The immigrants on the other hand were violently prejudiced against the Mormon
faith. The valley of the Salt Lake seemed to be just the psychological point for
the breaking up into fragments of the larger companies that had crossed the
plains. The division of property on these separations sometimes involved a
considerable amount of difficulty. The disputants often applied to the Mormon
courts for decision. Somebody was sure to become dissatisfied and to accuse the
courts of undue influence. Rebellion against the decision brought upon them the
full force of civil power. For contempt of court they were most severely fined.
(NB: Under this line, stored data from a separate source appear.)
{"compound": "Cd6PtO8", "space_group": "Fm-3m", "system": "temperature: 300", "method": "hybrid DFT (HSE06)", "lattice thermal conductivity along c at 300 K by the Boltzmann equation in HSE06 [W/(m K)]": 4.70}
{"compound": "ZnIn3AsSe4", "space_group": "P1", "method": "Boltzmann equation in r²SCAN", "share of the lattice thermal conductivity that is tunnelling between modes in r2SCAN at 300 K [%]": 1.29, "ratio of the best direction's lattice thermal conductivity to the worst's at 300 K by the Boltzmann equation in r2SCAN": 1.24, "lattice thermal conductivity in its worst direction at 300 K by the Boltzmann equation in r2SCAN [W/(m K)]": 4.69, "mean width of the phonons, as a share of their frequency, in r2SCAN at 300 K [%]": 1.0, "mean lattice thermal conductivity at 300 K by the Boltzmann equation in r2SCAN [W/(m K)]": 5.26}
{"compound": "Ca3RhC4", "space_group": "C2/m", "system": "(001) surface", "method": "PET-MAD, on structures that it relaxed and DFT didn't", "remark": "on (001), with the saddle 1.06 eV below the gas", "barrier to splitting gaseous H2O by a learned potential, which relaxed the structures [eV]": 0.00}
{"compound": "TiSi2O6", "space_group": "C2/c", "method": "DFT (r2SCAN)", "lattice thermal conductivity in its best direction at 300 K by the Boltzmann equation in r2SCAN [W/(m K)]": 13.76}
{"compound": "LiSnBr3", "space_group": "R3c", "method": "MPB, on r²SCAN with the gap of HSE06", "least pitch of two waveguides at 633 nm [nm]": 983}
{"compound": "Cu2In2TeS3", "space_group": "C2", "method": "AMSET without the carriers' screening of phonons (r²SCAN's bands fitted to HSE06's, with spin-orbit coupling)", "mobility with 10¹⁹ electrons per cm³ at 600 K by AMSET [cm²/(V s)]": 189}
{"compound": "beta-NaFeO2-type LGSe", "method": "strained cells' stresses (r²SCAN)", "longitudinal modulus, as AMSET was given it [GPa]": 65}
{"compound": "GaGeO3", "space_group": "P-31m", "method": "an optimally tuned hybrid (PBE-based)", "tuned share of exact exchange at short range [%]": 27.2, "spread of the Wannier function that it's tuned on [Å²]": 0.87}
{"compound": "ThCu3", "space_group": "Cmcm", "method": "vdW-DF-cx", "net magnetic moment [μB per atom]": 0.00}
{"compound": "K3LaTe2O9", "space_group": "P63/mmc", "method": "Meep, on r²SCAN with the gap of HSE06", "efficiency of a flat lens's zone at 365 nm [%]": 37.1}
{"compound": "HfGeO4 (hafnium germanate)", "space_group": "I4_1/a", "method": "Boltzmann equation in r²SCAN", "share of the lattice thermal conductivity that is tunnelling between modes at 300 K by the Boltzmann equation in r2SCAN [%]": 2.99, "ratio of the best direction's lattice thermal conductivity to the worst's at 300 K by the Boltzmann equation in r2SCAN": 1.42, "lattice thermal conductivity in r2SCAN at 300 K in the worst direction [W/(m K)]": 9.70, "mean width of the phonons, as a share of their frequency, at 300 K by the Boltzmann equation in r2SCAN [%]": 1.08, "mean lattice thermal conductivity at 300 K by the Boltzmann equation in r2SCAN [W/(m K)]": 12.46}
{"compound": "CaCo2O4", "space_group": "Pnma", "method": "DFT (r2SCAN)", "lattice thermal conductivity along a at 300 K by the Boltzmann equation in r2SCAN [W/(m K)]": 18.25, "lattice thermal conductivity along b at 300 K by the Boltzmann equation in r2SCAN [W/(m K)]": 49.51, "lattice thermal conductivity along c at 300 K by the Boltzmann equation in r2SCAN [W/(m K)]": 19.22, "free path beyond which half of the heat is carried at 300 K by the Boltzmann equation in r2SCAN [nm]": 57.7, "mean lattice thermal conductivity with one isotope of each element at 300 K by the Boltzmann equation in r2SCAN [W/(m K)]": 29.38, "share of the heat-carrying phonons' scattering that is by four-phonon collisions at 300 K by the Boltzmann equation in r2SCAN [%]": 2.6}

The fields of the Mormons were imperfectly fenced; the cattle of the immigrants
were very numerous. Trespass cases brought heavy remuneration, the value being
so much greater for damages than in the States that it often looked to the
stranger like an injustice. A protest would be taken before a bishop who charged
costs for his decision. An unreasonable prejudice against the Mormons often
arose from these causes. On the other hand there is no doubt that the immigrants
often had right on their side. Not only were the Mormons human beings, with the
usual qualities of love of gain and desire to take advantage of their situation;
but, further, they belonged to a sect that fostered the belief that they were
superior to the rest of mankind, and that it was actually meritorious to "spoil
the Philistines."
Many gold-diggers who started out with a complete outfit finished their journey
almost on foot. Some five hundred of these people got together later in
California and compared notes. Finally they drew up a series of affidavits to be
sent back home. A petition was presented to Congress charging that many
immigrants had been murdered by the Mormons; that, when members of the Mormon
community became dissatisfied and tried to leave, they were subdued and killed;
that a two per cent tax on the property was levied on those immigrants compelled
to stay through the winter; that justice was impossible to obtain in the Mormon
courts; that immigrants' mail was opened and destroyed; and that all Mormons
were at best treasonable in sentiment. Later the breach between the Mormons and
the Americans became more marked, until it culminated in the atrocious Mountain
Meadows massacre, which was probably only one of several similar but lesser
occurrences. These things, however, are outside of our scope, as they occurred
later in history. For the moment, it is only necessary to note that it was
extremely fortunate for the gold immigrants, not only that the half-way station
had been established by the Mormons, but also that the necessities of the latter
forced them to adopt a friendly policy. By the time open enmity had come, the
first of the rush had passed and other routes had been well established.